Now suppose I want to DISPLAY quotes or for whatever reason have quotes as part of my string variable. The code below, in C++, will make the parser unhappy.

string str = "These are quotes: "";

Without escape characters, I (the C++ parser) see THREE quotes characters and I need them in pairs when denoting the boundaries of string literals, so I have to throw an error when I get to the third double quote. Now WITH an escape character backslash, no error...

string str = "These are quotes: \"";

str contains These are quotes: "

The backslash tells the parser to NOT treat the quotes immediately after it as denoting the BEGINNING or END of the string literal, but instead as PART of the string literal.
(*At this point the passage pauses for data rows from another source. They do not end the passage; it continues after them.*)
# Surrogate-model predictions (not calculations)

graphite/single-layer GeS
functional: ML-r2SCAN+rVV10
unrelaxed work of adhesion: 0.33 J/m²

VTe2/single-layer Sb2Te3
functional: ML-r2SCAN+rVV10
unrelaxed work of adhesion: 0.27 J/m²

Ir(110)/single-layer MoSi2N4
functional: ML-r2SCAN+rVV10
unrelaxed work of adhesion: 0.77 J/m²

VN(100)/single-layer PtTe2
functional: ML-r2SCAN+rVV10
unrelaxed work of adhesion: 0.69 J/m²

Os(0001)/single-layer SnO
functional: ML-r2SCAN+rVV10
unrelaxed work of adhesion: 1.99 J/m²

Cd(10-10)/single-layer HfSe2
functional: ML-r2SCAN+rVV10
unrelaxed work of adhesion: 0.43 J/m²

NiAl(110)/single-layer PtS2
functional: ML-r2SCAN+rVV10
unrelaxed work of adhesion: 1.35 J/m²

Td-MoTe2/single-layer Bi2Te3
functional: ML-r2SCAN+rVV10
unrelaxed work of adhesion: 0.25 J/m²

Ga(010)/single-layer BiOBr
functional: ML-r2SCAN+rVV10
unrelaxed work of adhesion: 0.23 J/m²

Td-WTe2/single-layer HfS2
functional: ML-r2SCAN+rVV10
unrelaxed work of adhesion: 0.25 J/m²

Sn(101)/single-layer BiOBr
functional: ML-r2SCAN+rVV10
unrelaxed work of adhesion: 0.26 J/m²

CoSi2(111)/single-layer WSi2N4
functional: ML-r2SCAN+rVV10
unrelaxed work of adhesion: 0.34 J/m²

In summary, every language must be parsed into meaningful sections that can turned into "tokens" (anything meaningful to the language roughly). A string literal is a token. To that end, every language has rules and keywords and characters that denote where tokens start and end. However, all of those keywords and characters can be PART of a token rather than denoting the END of a token, and that requires "escaping" that keyword or character so that it is interpreted as such. In C++ it's done with a backslash. Thus \\ is an "escaped" backslash, which means "treat this as a single backslash character and not an 'escape'".

\$ is replaced by the dollar sign itself ($)
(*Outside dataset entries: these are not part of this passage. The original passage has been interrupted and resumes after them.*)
Task: estimate the ML-r2SCAN meta-GGA result for ReRh$_2$Ir in Ama2.
Answer: daylight through a 10 nm film 7.83 %

Q: What does ML-r2SCAN meta-GGA give for TmGaGe in Pnma?
A: The daylight through a 10 nm film is 19.6 %.

Q: What does ML-r2SCAN meta-GGA give for Cu$_5$Ga in C2/m?
A: The daylight through a 10 nm film is 49.0 %.

Q: What does ML-r2SCAN meta-GGA give for Sr$_2$Ga$_3$Al$_6$ in P-62m?
A: The daylight through a 10 nm film is 11.9 %.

Note that languages vary. The above is needed in PHP but not C++ because the dollar sign has special meaning in PHP, but not C++.

Note: A quick google search suggests I may have been using the word "parse" incorrectly and what I am referring to above as parsing may actually be the "lexer" stage.
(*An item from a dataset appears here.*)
# Approximate values from a learned model for real and hypothetical materials (not first-principles results)

Within ML-DFT-HSE06, trigonal KAgPuCl6 (P-31c) is found to have an estimated band gap of 1.89 eV. MnCr2HfS6 (R3) was studied in ML-DFT-HSE06, where its estimated band gap equals 1.41 eV. Within ML-DFT-HSE06, V4WS8 (P63/mmc) is found to have an estimated band gap of 0.45 eV. monoclinic In3FeSb2As2 (C2) was studied in ML-DFT-HSE06, where its estimated band gap equals 0.40 eV. Within ML-GW (G0W0 from r²SCAN), tetragonal ZnB2As2P2 (I4_122) is found to have an estimated band gap of 1.30 eV. Within ML-DFT-HSE06, Mn10Cr3Co2Se20 (Pmmm) is found to have an estimated band gap of 0.00 eV. rhombohedral CaH12C12N2O7 (R-3m) was studied in ML-DFT-HSE06, where its estimated band gap equals 4.22 eV. TlCuAgPtI8 (Pc) was studied in ML-DFT-HSE06, where its estimated band gap equals 0.56 eV. Within ML-DFT-HSE06, Rb3K(CO3)2 (P1) is found to have an estimated band gap of 5.31 eV. Ag8Th3ZrTe12 (P2) was studied in ML-G0W0 with spin-orbit coupling, where its estimated band gap equals 1.39 eV. Within ML-DFT-HSE06, tetragonal LiHgBe2AlTe5 (I4_1/a) is found to have an estimated band gap of 2.35 eV. tetragonal AcAl3Te6 (P4/ncc) was studied in ML-DFT-HSE06, where its estimated band gap equals 2.11 eV. monoclinic Rb2Mg3O4 (C2/c) was studied in ML-DFT-HSE06, where its estimated band gap equals 4.50 eV. tetragonal YNiIrMg2 (I-4m2) was studied in ML-DFT-HSE06, where its estimated band gap equals 0.00 eV. monoclinic Ti6FeGeN2 (P2/m) was studied in ML-DFT-HSE06, where its estimated band gap equals 0.00 eV. Within ML-DFT-HSE06, trigonal FrK2SeF (P-3) is found to have an estimated band gap of 2.86 eV. VCrNi14 (P4/mmm) was studied in ML-DFT-HSE06, where its estimated band gap equals 0.00 eV. monoclinic PbMn2I6 (C2/m) was studied in ML-DFT-HSE06, where its estimated band gap equals 3.33 eV. orthorhombic AgZnPS4 (Pna2_1) was studied in ML-DD-RSH-CAM with spin-orbit coupling, where its estimated band gap equals 3.97 eV. hexagonal KBaLaF6 (P-6) was studied in ML-DFT-HSE06, where its estimated band gap equals 9.24 eV. Within ML-DFT-HSE06, triclinic MgPt2O2(VO4)2 (P1) is found to have an estimated band gap of 2.35 eV. trigonal HgMnAs4O12 (P-31m) was studied in ML-DFT-HSE06, where its estimated band gap equals 2.32 eV. Within ML-DFT-HSE06, trigonal KLiCr2Br8 (P-3) is found to have an estimated band gap of 2.73 eV. triclinic Ti16Sn3IrO40 (P1) was studied in ML-DFT-HSE06, where its estimated band gap equals 1.94 eV.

Hmm. Well I lost my post yet again. Anyway, to the OP, your link...

has some problems in this example regarding the parsing and escaping. The point is made just fine regarding the $ and how it parses in single vs. double quotes. But the output it shows is incorrect (run it and see. The exclamation point does not disappear, among other things) and you should delete the print "<br />"; line and change \\n to \n and run in command line rather than the web/HTML to get any interesting results. As always, experiment.

   $variable = "name";
   $literally = 'My $variable will not print!\\n';

   print "<br />";

   $literally = "My $variable will print!\\n";

Member Avatar

Escaping is a pretty big subject - sanitising data for queries and possibly re-casting datatypes. Backslashing certain "sensitive" characters, like $ for creating literals. Backslashing single and double quotes within those types of quotes... htmlentities and htmlspecialchars can also be used - especially on < and >.

However - try not to escape with backslashes or htmlentities to store data in a DB, as this may make things difficult when querying - searching for "O'Dowd" will not be positive for stored "O\'Dowd" or "O&#8217;Dowd" . Simply use them for displaying data to the screen in most cases.

Thanks guys!

I figured this out myself. Escaping means different things at different times. Sometimes it means translate something into another or convert or substitute (eg. convert /n to next line).
Sometimes it means do not take this/these single quote(s) as the closing single quote in a string (eg. echo 'get lost you \'bird brain\' dude').
I figured all this out myself as tutorials weren't that clear thus complicating things. I wanted an experienced person to confirm my guesses. And, it's just been done!